Alongside this concern for good management, it is necessary to exercise this concern for those who are outside the social network, for those who are marginalized due to extreme poverty or fragility and, for this reason, difficult to reach. Some needs can be alleviated only through charity, a first step towards better integration into society.
Many Premonstratensians have served as parish priests, teachers and missionaries. They live on in the memory of your communities, as in the parishes, schools and villages where they have served. They constitute the lifeblood of your tradition, as echoed in the motto of your Jubilee: “Together, with God, with the people”.

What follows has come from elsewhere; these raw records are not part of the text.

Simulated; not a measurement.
{"formula": "VFe14Ga", "space_group": "Cmmm", "property": "magnetic ground state among collinear orders", "method": {"name": "r²SCAN", "program": "dft", "known_error": "On metals of V to Ni other than oxides and halides in our tests, it told rightly whether a magnet has a net moment or is an antiferromagnet in 82 of 96, made strong magnets' net moments 14% too large on average, and gave moments to 13 of 22 that have no magnetic order. Its competing phases and elements may have used any of our builds. Put on one zero, their energies agreed within 0.13 meV per atom in nine of ten, but about one magnetic run in fifty ended in another state."}, "notes": ["The moments are spins alone, and a site's is that within a sphere whose radius is about 0.4 of its atom's shortest bond.", "A label such as Fe1 counts that element's sites, in the structure's order.", "Moments that are too large can reverse the polarisation's sign, as they do in iron.", "r²SCAN puts the magnetic metals Cr, Fe and Co too low in energy beside many of their compounds, so one that has been made can seem unstable, most of all where that element is among its competing phases.", "In our tests r²SCAN made most magnetic metals' net moments too large, a few by over half. A weak moment can be several times too large, and even a large one may not be real."], "caution": "Some of these results are doubtful; see the notes after them.", "values": {"magnetic_order": "ferrimagnetic", "kind_of_order_is_decided_in_this_method": true, "net_moment_μB_per_formula_unit": 33.91, "magnetisation_T": 2.07, "site_moments_μB": {"V": -1.78, "Fe1": 2.83, "Fe2": 2.73, "Fe3": 2.57, "Fe4": 2.79, "Fe5": 2.74, "Fe6": 2.7, "Ga": -0.09}, "spin_polarisation_at_fermi_level_percent": -23, "list_of_orders": [{"order": "the ground state's order (spins opposed in none of the Fe2–Fe6 pairs at 2.45 Å, none of the Fe1–Fe6 pairs at 2.48 Å, none of the Fe4–Fe5 pairs at 2.49 Å, all of the Fe3–V pairs at 2.49 Å and none of the Fe3–Fe5 pairs at 2.49 Å)", "energy_meV_per_magnetic_atom": 0}, {"order": "spins opposed in all of the Fe2–Fe6 pairs at 2.45 Å, none of the Fe1–Fe6 pairs at 2.48 Å, none of the Fe4–Fe5 pairs at 2.49 Å, all of the Fe3–V pairs at 2.49 Å and none of the Fe3–Fe5 pairs at 2.49 Å", "energy_meV_per_magnetic_atom": 97}, {"order": "spins opposed in none of the Fe2–Fe6 pairs at 2.45 Å, all of the Fe1–Fe6 pairs at 2.48 Å, none of the Fe4–Fe5 pairs at 2.49 Å, all of the Fe3–V pairs at 2.49 Å and none of the Fe3–Fe5 pairs at 2.49 Å", "energy_meV_per_magnetic_atom": 107}]}, "structure": {"cell": {"a": 5.825, "b": 8.094, "c": 8.091}, "sites": [["V", "2a", 0, 0, 0], ["Fe", "2c", 0.5, 0, 0.5], ["Fe", "2d", 0, 0, 0.5], ["Fe", "4e", 0.25, 0.25, 0], ["Fe", "4f", 0.25, 0.25, 0.5], ["Fe", "8n", 0, 0.2524, 0.2501], ["Fe", "8o", 0.2464, 0, 0.2543], ["Ga", "2b", 0.5, 0, 0]], "relaxed_in": "r²SCAN", "starting_structure": "a calculated one from the Alexandria database"}, "ground_state": {"method": "r²SCAN", "program": "dft", "energy_above_hull_meV_per_atom": 11}, "notes_on_the_results": {"notes": ["By their coarse meshes of k-points, the list's energies can be several meV off.", "The polarisation is averaged over about 0.1 eV, and is negative since it favours the minority spin.", "Spins are parallel out to 2.48 Å, and opposed in all of the Fe3–V pairs at 2.49 Å and in none of the Fe5–Fe6 pairs at 2.49 Å.", "This is the lowest state found from 88 collinear starts. The list's distances and energies, per V or Fe atom, are from rougher runs with fewer k-points, on the structure relaxed from parallel spins. Some spins of a parallel start turned over by themselves, so there is no relaxed parallel state to compare with. The list leaves out further states, from +141 up."]}}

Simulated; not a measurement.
{"formula": "ScMn6AlGe5", "space_group": "P-6m2", "property": "magnetic ground state among collinear orders", "method": {"name": "r²SCAN", "program": "dft", "known_error": "On metals of V to Ni other than oxides and halides in our tests, it told rightly whether a magnet has a net moment or is an antiferromagnet in 82 of 96, made strong magnets' net moments 14% too large on average, and gave moments to 13 of 22 that have no magnetic order. Its competing phases and elements may have used any of our builds. Put on one zero, their energies agreed within 0.13 meV per atom in nine of ten, but about one magnetic run in fifty ended in another state."}, "notes": ["The moments are spins alone, and a site's is that within a sphere whose radius is about 0.4 of its atom's shortest bond.", "A label such as Ge3 counts that element's sites, in the structure's order.", "Plain r²SCAN's moments in the antiferromagnetic metals that we tested were about right where the measured ones are large, but 1 to 2 μB too high where those are about 2 μB or less. Plain r²SCAN also gives moments, small or large, to many metals that have no magnetic order.", "r²SCAN's large moments on Mn made several metals' volumes over 5% too large in our tests."], "caution": "Some of these results are doubtful; see the notes after them.", "values": {"magnetic_order": "antiferromagnetic", "kind_of_order_is_decided_in_this_method": true, "net_moment_μB_per_formula_unit": 0.0, "site_moments_μB": {"Mn": [3.05, -3.05, 2.74, -2.74], "Al": [0.12, -0.12], "Ge3": [0.09, -0.09], "Ge4": [0.06, -0.06]}, "list_of_orders": [{"order": "spins opposed in none of the Mn–Mn pairs at 2.54 Å, none at 2.56 Å, all at 4.07 Å and none at 4.17 Å", "energy_meV_per_magnetic_atom": -6.4}, {"order": "parallel spins", "energy_meV_per_magnetic_atom": 0}, {"order": "the ground state's order (spins opposed in 2/3 of the Mn–Mn pairs at 2.54 Å, none at 2.56 Å, all at 4.07 Å and none at 4.17 Å)", "energy_meV_per_magnetic_atom": 8.9}, {"order": "spins opposed in 2/3 of the Mn–Mn pairs at 2.54 Å, none at 2.56 Å, none at 4.07 Å and none at 4.17 Å", "energy_meV_per_magnetic_atom": 23}]}, "structure": {"cell": {"a": 5.157, "c": 8.246}, "sites": [["Sc", "1a", 0, 0, 0], ["Mn", "6n", 0.5009, 0.4991, 0.2474], ["Al", "1d", "1/3", "2/3", 0.5], ["Ge", "1c", "1/3", "2/3", 0], ["Ge", "1e", "2/3", "1/3", 0], ["Ge", "1f", "2/3", "1/3", 0.5], ["Ge", "2g", 0, 0, 0.341]], "relaxed_in": "r²SCAN", "starting_structure": "a calculated one, made by putting other elements into a structure from the Materials Project or the Crystallography Open Database and relaxing it with the learned potential PET-OMat"}, "ground_state": {"method": "r²SCAN", "program": "dft", "energy_above_hull_meV_per_atom": 26}, "notes_on_the_results": {"notes": ["By their coarse meshes of k-points, the list's energies can be several meV off.", "Spins are opposed in 2/3 of the Mn–Mn pairs at 2.56 Å and in none at 2.59 Å.", "This is the lowest state found from 23 collinear starts. The list's distances and energies, per Mn, are from rougher runs with fewer k-points, on the structure relaxed from parallel spins. With the two compared states relaxed and with the full k-points, this state lies 8.3 meV per Mn below parallel spins. The order that is lowest in the list ends 0.5 meV per Mn above this one. The list leaves out further states, from +39 up.", "In its magnetic order, a distortion shifts atoms by up to 0.09 Å, which is averaged out in the structure that is given."]}}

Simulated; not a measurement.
{"formula": "Ag7Al3", "space_group": "C2/m", "property": "plasma frequency and Fermi velocity", "method": {"name": "r²SCAN", "program": "The DFT code and BoltzTraP2 26.3.1", "known_error": "In our tests on 28 metals, its plasma frequencies missed the measured ones by 13% in the median and were mostly too high, most of all in the magnets Fe and FeSn, at 1.7 and 2.6 times the measured."}, "notes": ["BoltzTraP2 interpolated the bands from 7641 irreducible k-points. The sums over the Fermi surface are at 300 K, without spin–orbit coupling. The plasma frequency is Drude's, unscreened. All electrons are taken to have one mean free path λ, which isn't calculated. Correlations that make electrons heavier are left out."], "values": {"plasma_frequency_eV": 7.52, "rms_fermi_velocity_1e5_m_per_s": 11.6, "resistivity_times_mean_free_path_1e-16_ohm_m2": 10.5, "lowest_plasma_frequency_eV": 6.92, "highest_plasma_frequency_eV": 7.84, "resistivity_times_mean_free_path_along_best_axis_1e-16_ohm_m2": 9.84, "resistivity_times_mean_free_path_along_worst_axis_1e-16_ohm_m2": 12.0}, "structure": {"cell": {"a": 14.54, "b": 4.104, "c": 5.687, "beta": 103.04}, "sites": [["Ag", "2a", 0, 0, 0], ["Ag", "4i", 0.2025, 0, 0.6116], ["Ag", "4i", 0.3931, 0, 0.1846], ["Ag", "4i", 0.405, 0, 0.6902], ["Al", "2c", 0, 0, 0.5], ["Al", "4i", 0.1986, 0, 0.1098]], "relaxed_in": "r²SCAN", "starting_structure": "a calculated one from the Alexandria database"}, "ground_state": {"method": "r²SCAN", "program": "dft", "energy_above_hull_meV_per_atom": 28, "magnetic_order": "none"}, "notes_on_the_results": {"notes": ["The plasma frequency is 7.84 eV along b, 7.77 at 5° from c and 6.92 at 5° from the normal to the bc plane, with a root mean square of 7.52. On their own k-mesh, these sums have 0.26 states per eV and atom at the Fermi level.", "The resistivity times λ is 9.84 × 10⁻¹⁶ Ω m² at 5° from the normal to the ab plane, 10.1 along b and 12.0 at 5° from a, with a harmonic mean of 10.5."]}, "run_times": {"this_property": ["r²SCAN single point with band energies, 18 runs (10 atoms, 280 k-points): from 9 s (bands at 128 k-points) to 27 s (bands at 955 k-points) on 16 vCPUs (AMD EPYC), summing to 5.7 min.", "BoltzTraP2, band interpolation and Boltzmann transport, 4 runs (10 atoms, 5 bands): from 12 s (384 irreducible k-points) to 55 s (2,806 irreducible k-points) on 4 vCPUs (AMD EPYC), summing to 97 s.", "BoltzTraP2, band interpolation and Boltzmann transport (10 atoms, 5 bands, 7,641 irreducible k-points): 2.1 min on 32 vCPUs (AMD EPYC).", "Together these used 2.8 vCPU-hours."]}}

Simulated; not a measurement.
{"formula": "CsLuZnS3", "space_group": "Cmcm", "property": "refractive index and optical absorption", "method": {"name": "r²SCAN+rVV10 by independent particles, moved to HSE06's gap, without excitons, local fields, phonons or spin–orbit coupling", "program": "dft", "known_error": "In our tests on 54 crystals with direct gaps over 1.2 eV, it missed the refractive index measured below the gap by 3% on average, while Abbe numbers were about a quarter too high, and absorption near the edge was often only half the measured."}, "notes": ["The onsets share the error of HSE06's gap. In our tests on 150 semiconductors to which it gave 1 to 4 eV, HSE06 missed the measured gap by 0.3 eV on average, and was up to about 1 eV too narrow in ionic ones.", "Coordinates of k are in the reciprocal axes of the conventional cell.", "The remaining notes are on the crystal's structure and ground state.", "The gap in r²SCAN+rVV10 is typically 20 to 30% too narrow, by our tests."], "values": {"refractive_index_at_long_wavelengths": 2.17, "electronic_permittivity": 4.73, "refractive_index_at_589_nm": 2.26, "refractive_index_at_589_nm_by_polarisation": {"along a": 2.28, "along b": 2.18, "along c": 2.3}, "birefringence_at_long_wavelengths": 0.096, "birefringence_at_589_nm": 0.114, "abbe_number": 20, "onset_of_direct_absorption_at_1_per_μm_eV": 3.8, "onset_above_band_gap_eV": 0.13, "onset_of_direct_absorption_at_10_per_μm_eV": 4.55, "direct_absorption_at_589_nm_per_μm": 0, "efficiency_of_an_ideal_solar_cell_0.5_μm_thick_by_direct_absorption_percent": 0.3}, "structure": {"cell": {"a": 3.92, "b": 15.288, "c": 10.329}, "sites": [["Cs", "4c", 0, 0.2608, 0.25], ["Lu", "4a", 0, 0, 0], ["Zn", "4c", 0, 0.5414, 0.25], ["S", "4c", 0, 0.9499, 0.25], ["S", "8f", 0, 0.3856, 0.556]], "relaxed_in": "r²SCAN+rVV10", "starting_structure": "a calculated one, made by putting other elements into a structure from the Materials Project or the Crystallography Open Database and relaxing it with the learned potential PET-OMat"}, "ground_state": {"method": "r²SCAN+rVV10", "program": "dft", "energy_above_hull_meV_per_atom": 0, "magnetic_order": "none"}, "notes_on_the_results": {"notes": ["Every transition is moved up by 0.65 eV, which makes the least direct gap 3.74 eV, as in HSE06. The band gap in HSE06 is 3.67 eV, and without phonons nothing is absorbed between the two.", "The transition across r²SCAN+rVV10's least direct gap, at the zone-boundary point k = (0, 1, 0), is weak: its Kane energy 2|p|²/m is 0.77 eV, as a mean over polarisations (2.3 along a, 0.00 along b and 0.00 along c). The first transition at that point whose mean Kane energy is 1 eV or more lies 0.89 eV higher.", "Some polarisation reaches 1 per μm at 3.75 eV, and at 4.20 eV all of them do, a spread of 0.46 eV. By axis, it is first reached at 3.75 eV along a, 4.02 eV along b and 4.20 eV along c.", "Up to 11 eV, the mean ε₂, smoothed by 0.1 eV, has peaks of 7.7 at 5.4 eV and 6.9 at 7.8 eV."]}, "run_times": {"this_property": ["HSE06 single point with band energies (12 atoms, 20 k-points, bands at 5 k-points): 21 s on 16 vCPUs (AMD EPYC).", "r²SCAN+rVV10 single point with independent-particle optics (12 atoms, 81 k-points, 131 bands, k·p interpolation between the k-points): 59 s on 4 vCPUs (AMD EPYC).", "r²SCAN+rVV10 single point with independent-particle optics (12 atoms, 81 k-points, 1 k-point for the optics, 35 empty bands): 28 s on 4 vCPUs (AMD EPYC).", "Together these used 11 vCPU-minutes."]}}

Following in the footsteps of Saint Norbert, the piety of the Premonstratensians reserves an increasingly central place for the Eucharist, both in the solemn and intimate community celebration, and in silent worship. Precisely as he is present for us in the Sacrament, so the Lord wants to be present through us in the life of those we meet. May you, brothers and sisters, become what you celebrate, receive and worship: the body of Christ, and in him a hearth of communion at which many can be warmed.
The first profession of Norbert and his disciples, on the day of the Holy Nativity, will always link your Order to the Mystery of Incarnation. May the simplicity and the poverty of Bethlehem inspire in you the sense of human brotherhood. May the maternal presence of Mary Most Holy guide you on the path of faith and caring charity. Her prayer with the disciples accompanied the birth of the apostolic Church, which has always inspired your way of living. May the Mother of Christ and the Church help us to become fully human, so as to be credible witnesses to the Gospel of salvation.
May the Holy Spirit enlighten you on your path and in your service to the Church. I heartily bless all of you and your communities. And, as the Abbot General said, pray for me. Thank you!